Litigation Letter
UK v Strasbourg
Kay and others v Lambeth London Borough Council and another; Leeds City Council v Price and others [2005] 3 All ER 71; HL TLR 10 March
Section 2 of the Human Rights Act 1998 requires UK courts to take Strasbourg judgments and opinions into account and s6 makes
it unlawful for domestic courts, as public authorities, to act incompatibly with a Convention right. Nevertheless, adherence
to precedent is a cornerstone of the legal system by which some degree of certainty in legal matters, to be regarded as at
least as valuable a part of justice as perfection, was achieved. A fundamental reason for adhering to our rule of domestic
precedent was that effective implementation of the Convention depended on constructive collaboration between the Strasbourg
court and national courts. The former authoritatively expounded the interpretation of the rights embodied in the Convention
and its protocols, as it had to do if the Convention was to be uniformly understood by all Member States. But in its decisions
on particular cases, it accorded a margin of appreciation, often generous, to the decisions of national authorities and attached
much importance to the facts of the case. It was by decisions of national courts that the domestic standard had to be initially
set; until those decisions the ordinary rules of precedent should apply.
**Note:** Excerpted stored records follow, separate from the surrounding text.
- Co$_{8}$Al(001) slab [No. 139], 5.2 Å film: PET-OMat-S (machine-learned potential) surface energy 2.51 J/m²
- Cr$_{2}$MnPd$_{9}$ [No. 123], Cu-for-Pd substitution (site 3 of 4), 1 in 36: PBEsol density of states within about 0.4 eV of the Fermi level 1.162 states/eV per atom, spin polarisation near the Fermi level 45.84 %, largest spin moment on one atom 3.890 μB
- WPd$_{3}$ [No. 69]: r2SCAN density of states within about 0.4 eV of the Fermi level 0.612 states/eV per atom
- CaTiGe$_{2}$O$_{7}$ [No. 5], P-for-O substitution (site 2 of 4), 1 in 21: r2SCAN net spin moment of the cell 1 μB, largest spin moment on one atom 0.383 μB
- HfTi$_{4}$NbN$_{6}$ [No. 6], neutral B at an interstitial site, 24-atom cell, from the pure elements: HSE06 (remark: doubtful: it includes the strain energy of another functional's geometry) defect formation energy 5.76 eV
- TaNbW2 [Fm-3m], neutral Ta vacancy, 32-atom cell: r2SCAN density of states within about 0.4 eV of the Fermi level 0.720 states/eV per atom
- Sc$_{5}$Ga$_{2}$N$_{7}$(100) slab [No. 12], 9.8 Å film: HSE06 (remark: doubtful: the cell, or its vacuum, may be too small for this result) surface energy 1.56 J/m²
- RuAuZn$_{2}$ [No. 123]: optB88-vdW density of states within about 0.4 eV of the Fermi level 0.414 states/eV per atom
- NaLiAl$_{2}$Se$_{4}$ [No. 82]: sX-LDA (remark: doubtful: it includes the strain energy of another functional's geometry) energy of mixing from LiAlSe2 and NaAlSe2 in the I-42d structure 20.39 meV/atom
- Al$_{2}$YBiO$_{6}$ [No. 8]: WC (remark: doubtful: it includes the strain energy of another functional's geometry) energy of mixing from AlBiO3 and AlYO3 in the C2/m structure 14.02 meV/atom
- In$_{2}$BSb$_{3}$ [No. 119]: PBEsol density of states within about 0.2 eV of the Fermi level 0.143 states/eV per atom, shear modulus (Hill average) 22.30 GPa, Young's modulus (Hill average) 58.81 GPa, elastic constant C11 78.14 GPa, elastic constant C12 38.71 GPa, elastic constant C13 41.96 GPa
- Co$_{6}$NiSi$_{7}$ [No. 12]: HSE06 density of states within about 0.4 eV of the Fermi level 0.200 states/eV per atom, spin polarisation near the Fermi level -24.81 %, largest spin moment on one atom 1.101 μB
- SrTa$_{4}$O$_{11}$ [No. 182], C-for-O substitution (site 3 of 3), 1 in 22: r2SCAN+D3(BJ)-ATM calculated widest gap near the Fermi level 1.590 eV, calculated gap between filled and empty levels 1.590 eV
- Y$_{2}$MnS$_{4}$ [No. 36], neutral Y-site vacancy (7-fold site), 28-atom cell: GAM (remark: not the ground state) net spin moment of the cell 17 μB, largest spin moment on one atom 4.410 μB
- zinc-blende AlN, Zr-for-Al substitution, 1 in 27: r2SCAN+rVV10 substitution energy 2.55 eV
- TiMo [No. 59]: HSE06 density of states within about 0.4 eV of the Fermi level 0.706 states/eV per atom
- CsK$_{2}$CdF$_{5}$ [No. 71]: PBEsol (remark: doubtful) hole mass (harmonic mean over directions) 1.864 m_e
- Ga3Al2NP4 [Cm], Sb substituting for P (site 1 of 4), 1 in 12: DD-r2SCANH calculated widest gap near the Fermi level 1.572 eV, calculated gap between filled and empty levels 1.572 eV
- FeBi$_{2}$HfO$_{6}$(010) slab [No. 14], 12.0 Å film: r2SCAN+rVV10 net moment 0.40 μB per atom
- EuPt$_{2}$ [No. 227]: mBEEF density of states within about 0.4 eV of the Fermi level 2.263 states/eV per atom, spin polarisation near the Fermi level 78.05 %, largest spin moment on one atom 6.692 μB [lab value: ordered moment 7 μB (single crystal, for Eu, magnetization)]
- InAlB2N4 [Pm], neutral Al-on-In antisite, 32-atom cell: PBE0 calculated widest gap near the Fermi level 4.643 eV, calculated gap between filled and empty levels 4.643 eV
- RuAgCu$_{2}$(11$\bar{2}$0) slab [No. 156], 5.3 Å film: BEEF-vdW (remark: doubtful: it includes the strain energy of another functional's geometry) surface energy 1.42 J/m²
- wurtzite AlAs(11$\bar{2}$0) slab [No. 186], 14.0 Å film: rSCAN electron affinity 3.87 eV [lab value: AlAs (F-43m): electron affinity 3.5 eV (300 K)]
- CaIrGa4 [Pmma], Hg substituting for Ga (next to 2 Ca, 8 Ga and 2 Ir), 1 in 16: r2SCAN substitution energy 0.59 eV
- Ti$_{3}$NbN$_{4}$ [No. 221]: r2SCAN lattice constant a 4.285 Å
- Hf$_{4}$NiPtSi$_{6}$ [No. 42]: PBEsol density of states within about 0.4 eV of the Fermi level 0.298 states/eV per atom, energy of mixing from Hf2NiSi3 and Hf2PtSi3 in the Fmmm structure 2.044 meV/atom
- InGa2Al2P5 [Cm], neutral Ga vacancy (site 1 of 2), 30-atom cell, from the pure elements: r2SCAN defect formation energy 5.16 eV
- Sn$_{2}$PtS$_{4}$Se$_{2}$ [No. 8], isolated sheet, 1 layer: HSE06+D3 calculated smallest direct gap 2.271 eV
- Sr$_{2}$YSbO$_{6}$ [No. 148]: PBEsol energy of formation -2.76 eV per atom
- Ag$_{3}$Cu(11$\bar{2}$0) slab [No. 166], 7.0 Å film: MS-B86bl work function 4.03 eV
- ordered Co$_{3}$Al$_{1.5}$Ga$_{2.5}$ [No. 6]: HSE06 calculated band gap 0.00 eV
- SnSi4 [Imm2]: LDA calculated gap between filled and empty levels 0.000 eV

Simulation summary

Formula	Space group	Case	Theory	Remark	Result
AlZr2C	No. 166	using the Zr2GaC cell parameters	vdW-DF3-opt1	-	density of states N(E) averaged over approximately EF ± 0.2 eV 0.382 states/eV per atom; ⟨vF⟩ 4.563 10⁵ m/s
Zn3SSe2	No. 71	-	LDA (VWN)	-	density of states N(E) averaged over approximately EF ± 0.2 eV 0.306 states/eV per atom
GaAlAu4Mg2Ca2	No. 21	(010)-plane biaxial strain: -4.5%, cell clamped out of plane	DFT-r2SCAN	doubtful	density of states N(E) averaged over approximately EF ± 0.2 eV 0.381 states/eV per atom
YB2C2	No. 127	using the LaB2C2 cell parameters	SCAN	-	density of states N(E) averaged over approximately EF ± 0.2 eV 0.196 states/eV per atom
Ni6VTa	No. 65	-	PBEsol+SOC	-	density of states N(E) averaged over approximately EF ± 0.2 eV 0.558 states/eV per atom
GaSr5	No. 123	using the Ca5Ga cell parameters	DFT-PBEsol	-	density of states N(E) averaged over approximately EF ± 0.2 eV 1.042 states/eV per atom; direction-averaged ωp 2.292 eV; intraband plasma energy for polarisation parallel to the basal plane 2.687 eV; free-carrier plasma energy in the c direction 1.151 eV; ρ × λ (directional average) 29.59 10⁻¹⁶ Ω m²; ab-plane ρ × λ 22.06 10⁻¹⁶ Ω m²
Rb2CrBr4	I4/mmm	on the lattice of Rb2CrCl4	OFR2	-	density of states N(E) averaged over approximately EF ± 0.2 eV 0.134 states/eV per atom; spin polarisation near the Fermi level 100 %; largest atomic spin magnetic moment 3.708 μ_B
Ir2LaBaGe6	No. 38	-	DFT-HSE06	-	density of states N(E) averaged over approximately EF ± 0.2 eV 0.245 states/eV per atom
WAs2 (tungsten diarsenide)	No. 12	uniaxial [010] strain of +2%	DFT-PBEsol	-	density of states N(E) averaged over approximately EF ± 0.2 eV 0.397 states/eV per atom; strain energy 4.155 meV per atom; uniaxial stress (+ tensile, − compressive) 3.774 GPa
Ti2NbZrN4	No. 25	using the ZrNbW2N4 cell parameters	AM05	-	density of states N(E) averaged over approximately EF ± 0.2 eV 0.511 states/eV per atom
ZnAgAu2	No. 123	at 6 gigapascals	DFT-PBEsol	-	density of states N(E) averaged over approximately EF ± 0.2 eV 0.267 states/eV per atom; ⟨vF⟩ 10.57 10⁵ m/s
MnNb2	No. 140	-	WC	-	density of states N(E) averaged over approximately EF ± 0.2 eV 1.318 states/eV per atom; spin polarisation near the Fermi level -0.29 %; largest atomic spin magnetic moment 0.951 μ_B
RhPdZnAl	P4mm	-	DFT-HSE06	-	density of states N(E) averaged over approximately EF ± 0.2 eV 0.213 states/eV per atom; ⟨vF⟩ 8.069 10⁵ m/s; Hill-averaged shear modulus GH 72.37 GPa; aggregate Young's modulus Y (VRH) 190.9 GPa; C11 245.3 GPa; C12 147.4 GPa
GaCuZnIr	No. 216	-	r²SCAN+rVV10+SOC	-	density of states N(E) averaged over approximately EF ± 0.2 eV 0.380 states/eV per atom; ⟨vF⟩ 7.852 10⁵ m/s
Cu3Ag5	No. 123	uniaxial [110] strain of +0.75%	rMS-RPBEl	-	density of states N(E) averaged over approximately EF ± 0.2 eV 0.277 states/eV per atom
AlRh4Mg3	No. 123	-	mBEEF	-	density of states N(E) averaged over approximately EF ± 0.2 eV 0.368 states/eV per atom
In3CdBa	No. 119	uniaxial [100] strain of -2%	DFT-PBEsol	-	density of states N(E) averaged over approximately EF ± 0.2 eV 0.303 states/eV per atom; strain energy 1.810 meV per atom; uniaxial stress (+ tensile, − compressive) -1.160 GPa
V2LaBaO5	No. 123	-	PBEsol+U	-	density of states N(E) averaged over approximately EF ± 0.2 eV 0.168 states/eV per atom; spin polarisation near the Fermi level 53.20 %; largest atomic spin magnetic moment 2.038 μ_B
Hf2Zr2CN	Cmmm	-	WC	-	density of states N(E) averaged over approximately EF ± 0.2 eV 0.561 states/eV per atom
Sc3Ru2Pt	Cmmm	-	r²SCAN+rVV10	-	density of states N(E) averaged over approximately EF ± 0.2 eV 0.417 states/eV per atom
Pt5Rh	No. 12	-	AM05	-	density of states N(E) averaged over approximately EF ± 0.2 eV 1.869 states/eV per atom
Hf6TeSe3	Amm2	+1.5% biaxial strain in the (001) plane	rVV10	-	density of states N(E) averaged over approximately EF ± 0.2 eV 0.403 states/eV per atom; strain energy 7.167 meV per atom; average in-plane stress (σxx + σyy)/2 (tensile > 0) 3.158 GPa
Ga2ScLa	No. 123	-	r²SCAN+SOC	-	density of states N(E) averaged over approximately EF ± 0.2 eV 0.560 states/eV per atom; ⟨vF⟩ 4.102 10⁵ m/s
B11 AgTi	No. 129	strained +2.4% in shear between [100] and [001]	OFR2	-	density of states N(E) averaged over approximately EF ± 0.2 eV 0.423 states/eV per atom; ⟨vF⟩ 4.200 10⁵ m/s; strain energy 2.065 meV per atom; σ_shear 1.621 GPa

Calculated properties

Within DFT (PBEsol), Nb substituting for Mo in MoAg (P21/m) (1 in 16) is found to have a substitution energy of -0.40 eV.
A substitutional Sb impurity at the Se site in ordered PbSe₀.₅Te₀.₅ (P-1) (1 in 8) was studied in AM05 (remark: doubtful: it includes the strain energy of another functional's geometry), where its substitution energy equals 1.67 eV.
A substitutional Mg impurity at the Cu site in CuAg₃Cl₄ (P-43m) (1 in 4) was studied in DFT (PBE), where its substitution energy equals -2.06 eV.
A substitutional Sn impurity at the Si site (site 1 of 3) in Ge₄Si₃C (R3m) (1 in 12) was studied in vdW-DF-cx (remark: doubtful: it includes the strain energy of another functional's geometry), where its substitution energy equals -0.83 eV.
K substituting for Ba (site 1 of 2) in Ba3HfTi2O9 (Pmm2) (1 in 6) was studied in vdW-DF (remark: doubtful: it includes the strain energy of another functional's geometry), where its substitution energy equals 4.13 eV.
Within DFT (PBE), Pb substituting for In (4-fold site) in InGaS3 (P1) (1 in 6) is found to have a substitution energy of 1.48 eV.
A substitutional Mg impurity at the Y site in sodium yttrium sulfide (R-3m) (1 in 7) was studied in PET-OMat-S (machine-learned potential), where its substitution energy equals 3.34 eV.
A substitutional Zr impurity at the Nb site in N-phase sodium niobate (1 in 6) was studied in DFT (PBE), where its substitution energy equals 0.69 eV.
Within DFT (PBEsol), a substitutional Sb impurity at the W site in WSiO₄ (I-4m2) (1 in 4) (remark: doubtful: it includes the strain energy of another functional's geometry) is found to have a substitution energy of 0.77 eV.
Within DFT (PBE), As substituting for P (next to 2 Ga and 2 In) in In4GaAlP6 (Pm) (1 in 12) is found to have a substitution energy of 0.04 eV.
A substitutional Rb impurity at the Cs site in perovskite cesium cadmium fluoride (1 in 8) was studied in PBE+D3(BJ) (remark: doubtful: it includes the strain energy of another functional's geometry), where its substitution energy equals 0.07 eV.
Zn substituting for Co in CoTe2 (Pnnm) (1 in 8) was studied in r2SCAN meta-GGA, where its substitution energy equals 0.20 eV.
A substitutional Ta impurity at the Mo site in sodium molybdate (Fd-3m) (1 in 8) was studied in DFT-LDA (remark: doubtful: it includes the strain energy of another functional's geometry), where its substitution energy equals 0.81 eV.
Within PET-OMAD-S (machine-learned potential), Bi substituting for S (next to 3 Ti) in TiMoS4 (P-6m2) (1 in 16) (remark: doubtful: it includes the strain energy of another functional's geometry) is found to have a substitution energy of 1.59 eV.
A substitutional In impurity at the Sn site in Ti₂CSn MAX phase (P6₃/mmc) (under +1.6% of biaxial strain in the (0001) plane (on the ordered crystal's own axes), 1 in 8) was studied in optB86b-vdW (remark: doubtful: it includes the strain energy of another functional's geometry), where its substitution energy equals 0.18 eV.
Within DFT (PBEsol), a substitutional Al impurity at the Be site in antifluorite diberyllium boride (1 in 32) (remark: doubtful: it includes the strain energy of another functional's geometry) is found to have a substitution energy of -0.06 eV.
In substituting for Cd in PbCdTe2 (R3m) (1 in 7) was studied in PET-OMAD-S+D3(BJ) (machine-learned potential), where its substitution energy equals -0.11 eV.
Within revTPSS, Cd substituting for Li in LiAg2 (P-3m1) (1 in 9) (remark: doubtful: it includes the strain energy of another functional's geometry) is found to have a substitution energy of -0.15 eV.
Within RPBE, a substitutional Br impurity at the Te site (site 1 of 3) in a sheet of ordered Sb₂S₁.₅Te₁.₅ (1 in 6) (remark: doubtful: it includes the strain energy of another functional's geometry) is found to have a substitution energy of -0.12 eV.
Au at a substitutional site in face-centered cubic ruthenium (1 in 27) was studied in MACE-MPA-0 (machine-learned potential), where its substitution energy equals 0.98 eV.
Within DFT (PBEsol), a substitutional As impurity at the Ge site (next to 3 Ge and 1 Si) in ordered Ge₂.₅Si₀.₅C (P3m1) (1 in 20) (remark: doubtful) is found to have a substitution energy of 0.36 eV.
Within DFT (PBE), a substitutional Cd impurity at the Al site (site 2 of 2) in InGa₃Al₂N₆ (P3m1) (1 in 6) (remark: doubtful: it includes the strain energy of another functional's geometry) is found to have a substitution energy of 5.01 eV.
A substitutional Sb impurity at the Ti site in geikielite (magnesium titanate) (R-3) (1 in 8) was studied in DFT (PBE) (remark: doubtful), where its substitution energy equals 6.70 eV.
Mn substituting for Co in LaCoCuSi2 (I-4m2) (1 in 5) was studied in PET-OMat-S (machine-learned potential), where its substitution energy equals 0.27 eV.
A substitutional In impurity at the Ge site in WGeSi (I4mm) (1 in 9) was studied in DFT (PBE) (remark: doubtful: it includes the strain energy of another functional's geometry), where its substitution energy equals 1.29 eV.
Within DFT (PBEsol), Al substituting for Sn in Sr2HfSnO6 (I4/m) (1 in 4) (remark: doubtful) is found to have a substitution energy of -1.13 eV.
Within PET-OMat-S (machine-learned potential), Sn substituting for Al (site 2 of 3) in Al3GaO6 (R3) (1 in 12) is found to have a substitution energy of 5.71 eV.
Within vdW-DF-C09, Cd substituting for Ga in InGaO3 (R-3) (1 in 8) (remark: doubtful: it includes the strain energy of another functional's geometry) is found to have a substitution energy of 3.79 eV.
Within PET-OMat-S (machine-learned potential), Ge substituting for Sb in MnPtSb (F-43m) (1 in 8) is found to have a substitution energy of 0.20 eV.
Within r2SCAN meta-GGA, a substitutional Co impurity at the Fe site in sodium ferrite (C2/m) (1 in 8) (remark: doubtful: it includes the strain energy of another functional's geometry) is found to have a substitution energy of 1.43 eV.
Mn substituting for Si in Ge6SiC (P3m1) (1 in 4) was studied in DFT (PBE), where its substitution energy equals 1.63 eV.
A substitutional In impurity at the Ge site (next to 2 Ge and 2 Si) in Ge₅Si (Cm) (under +1% of biaxial strain in the (001) plane, 1 in 25) was studied in DFT (PBEsol) (remark: doubtful), where its substitution energy equals 0.60 eV.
Task: estimate the r2SCAN result for a neutral native tin interstitial in SnCaN2 [I-42d, no. 122] (32-atom supercell).
Answer: greatest distance moved by any host atom 1.194 Å

Q: What does r2SCAN+rVV10 give for Cu3Ni2Y2 [C2/m, no. 12]?
A: The E_form is -0.23 eV atom⁻¹.

Q: What does HISS give for Mo5Ti2Ta [P42/mmc, no. 131]?
A: The calculated VBM–CBM gap is 0.00 eV.

Q: What does r2SCAN give for a Hg4CdTe5(100) slab [Imm2, no. 44] (film thickness 9.2 Å)?
A: The mean nearest-neighbour distance is 2.772 Å, the slab thickness between the outermost nuclei is 7.553 Å and the shortest interatomic distance is 2.760 Å.

Task: estimate the r2SCAN+SOC result for a gallium-for-aluminum substitution in Al2CuRh3 [P4/mmm, no. 123] (on 1 of 8 sublattice sites).
Answer: electronic DOS in a window of about ±0.4 eV centered on the Fermi energy 0.547 states/eV per atom

Q: What does PBEsol give for HfSr6O8 [Fm-3m, no. 225]?
A: The volume is 17.1 Å³ per atom.

Task: estimate the r2SCAN result for a BeLiAs(11-20) slab [P63mc, no. 186] (film thickness 5.8 Å).
Answer: E_vac − E_CBM 3.75 eV

Task: estimate the r2SCAN result for a neutral P vacancy (site 2 of 2) in MgP2 [Pna21] (48-atom cell).
Answer: greatest distance moved by any host atom 0.535 Å

Task: estimate the LDA result for NbRhSb [F-43m] (remark: doubtful: it includes the strain energy of another functional's geometry).
Answer: E_form -0.29 eV atom⁻¹

Q: What does DD-r2SCANH give for Co substituting for Cd in chalcopyrite CdSnP2 [I-42d] (1 in 8)?
A: The calculated widest gap in the density of states around E_F is 1.270 eV, the calculated energy of the lowest unoccupied state relative to the highest occupied state is 1.270 eV, the net magnetic moment of the simulation cell (spin only) is 3 Bohr magnetons and the largest local magnetic moment (spin contribution) is 2.455 Bohr magnetons.
Measurements on undoped CdSnP2 (chalcopyrite, I-42d) find a band gap of 1.17 eV.

Task: estimate the r2SCAN result for a CrSrF6(11-20) slab [R-3m, no. 166] (film thickness 10.7 Å).
Answer: ionization potential (IP) 8.05 eV

Task: estimate the PET-OMat-S (machine-learned potential) result for a neutral Co vacancy (site 3 of 3) in Fe13Co3 [P4/mmm] (32-atom cell, Co-rich).
Answer: formation energy 2.22 eV

Task: estimate the HSE06 result for a rhodium-for-calcium substitution in powellite (MoCaO4) (on 1 of 8 sublattice sites).
Answer: substitutional energy 7.70 eV

Task: estimate the BEEF-vdW result for CaSr5 [P-62m, no. 189].
Answer: volume 53.9 Å³ per atom

Task: estimate the HSE06 result for a NiIr3(100) slab [I4/mmm, no. 139] (film thickness 5.6 Å).
Answer: work function φ 5.33 eV

Task: estimate the LDA result for an In5Rh2(110) slab [C2/m, no. 12] (film thickness 11.1 Å).
Answer: work function φ 4.28 eV

Task: estimate the PBEsol result for Al substituting for As (4-fold site) in YCuAs2 [C2/m] (1 in 16) (remark: doubtful: the cells may differ in a second way, such as a distortion that only some of them made, so their differences needn't come from the stated change).
Answer: electronic DOS in a window of about ±0.4 eV centered on the Fermi energy 0.283 states/eV per atom

Task: estimate the PBEsol result for a neutral mercury monovacancy (next to 2 S and 2 Te) in Hg2Cd2STe3 [P1, no. 1] (vs. pure elements, 32 atoms/cell).
Answer: formation energy 1.82 eV

Task: estimate the AM05 result for a Cu2YLaSi2(11-20) slab [P-3m1, no. 164] (film thickness 4.1 Å) (remark: doubtful: it includes the strain energy of another functional's geometry).
Answer: surface energy σ 1.53 J/m2

Q: What does BLYP give for CaFeGe2O6 [C2/c]?
A: The magnetic moment per atom is 0.40 μ_B/atom.

Task: estimate the PBEsol result for Co substituting for Pd (12-fold site) in Pd5InSb [P4/mmm] (1 in 20).
Answer: substitutional energy 1.59 eV

Task: estimate the r2SCAN result for Co3Ir6Sc2Zr [C2/m, no. 12].
Answer: average distance between Zr and its 12 nearest neighbours 2.765 Å and average distance between Sc and its 12 nearest neighbours 2.755 Å

Q: What does r2SCAN give for a neutral Zn vacancy in Sr2Rh3Zn [R-3m] (24-atom cell)?
A: The electronic DOS in a window of about ±0.4 eV centered on the Fermi energy is 0.948 states/eV per atom.

Q: What does PBEsol give for Ti substituting for Zr (site 3 of 3) in HfZr5P6 [C2/m] (1 in 15)?
A: The electronic DOS in a window of about ±0.4 eV centered on the Fermi energy is 0.510 states/eV per atom.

To that rule there is one partial exception demonstrated
in
D v East Berkshire Community NHS Trust [2005] 2 All ER 314 where the Court of Appeal had been entitled to depart from a decision of the House of Lords on the basis
that given its exceptional facts, it could not survive the introduction of the Human Rights Act 1998. But such a course was
not permissible save where the facts were of that extreme character. Accordingly, the Court of Appeal was right in holding
that it was bound by the decision of the House of Lords in
Harrow London Borough Council v Quazi [2004] 1 AC 983 (where a public authority landlord had an unqualified right to possession, a defence based only on the occupier’s
personal circumstances was not permissible) which took precedence over the Strasbourg decision in
Connors v United Kingdom (Application No 66746/01) (2004) 40 EHRR 189 (where a gypsy family’s article 8 right was held to be infringed by a possession order in favour of a
local authority made by the UK court). In any event
Connors was decided on narrow grounds relating to its own fact. A requirement that the article 8 issue had to be considered by the
court in every case by taking into account the defendant’s personal circumstances would go further than was justified in the
light of the Strasbourg jurisprudence. It would drive a deep wedge into the domestic system for handling possession cases
and would be a colossal waste of time and money. Judges in the county courts faced with such a defence should proceed on the
assumption that domestic law strikes a fair balance and is compatible with the occupier’s Convention rights.